People do want this. But not from you. Provide a good web browser and then get out of the way. It's this same logic that prevents users from setting a homepage on Android. That's right, Mozilla doesn't want you to change the most basic web browser setting on Firefox for Android. No, I don't want to put a link to my home page on your home page. Stop trying to provide "an experience"!
Re:Too much (Score:5, Insightful)
People do want this. But not from you.
This. I want content I ASK FOR, not the crap you think I might want to see. It is pathetically stupid for Firefox to put ANYTHING on a new tab except perhaps the home page the user has set. I'd rather they not even put the "settings" wheel on a page that is supposed to be BLANK (about:blank).

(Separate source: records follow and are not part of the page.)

Task: estimate the HSE06 result for MgCd2PbSSe3 (space group Pm, No. 6) (on the lattice of MgCd2HgSSe3).
Answer: lowest optical phonon frequency at Γ (imaginary shown as negative) 17.27 1/cm

Task: estimate the HSE06 result for Ba2Y2LiAg3 (space group I4mm).
Answer: lowest optical phonon frequency at Γ (imaginary shown as negative) 46.31 1/cm

Task: estimate the PBEsol result for Nb2AlC (space group R3m, No. 160).
Answer: lowest optical phonon frequency at Γ (imaginary shown as negative) 177.2 1/cm

Q: What does PBEsol give for PdSnSb2 (space group Cmmm)?
A: The lowest optical phonon frequency at Γ (imaginary shown as negative) is 57.80 1/cm.

Task: estimate the HSE06 result for Ta2AuAl (space group I4/mmm, No. 139).
Answer: lowest optical phonon frequency at Γ (imaginary shown as negative) 100.3 1/cm

Q: What does r2SCAN give for Zn2Ga2O5 (space group R3m, No. 160) (on the lattice of Cd2Ga2O5)?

No, I don't want to put a link to my home page on your home page.
I find it rather annoying when Firefox on CentOS decides that I need to see some CentOS page when I open it, and the repeated "check plugins" page that cannot be disabled on Windows is even more so. It takes fiddling deep in the config to set the plugin check URL to something invalid to get it to stop running off to momma.
Ads on the New Tab page? (Score:2)
What's the purpose when so many people run ad blockers?
Re:Ads on the New Tab page? (Score:4, Funny)
If you say APK in the bathroom mirror 3 times he appears and edits your hosts file. I bet you're too chicken to try it though.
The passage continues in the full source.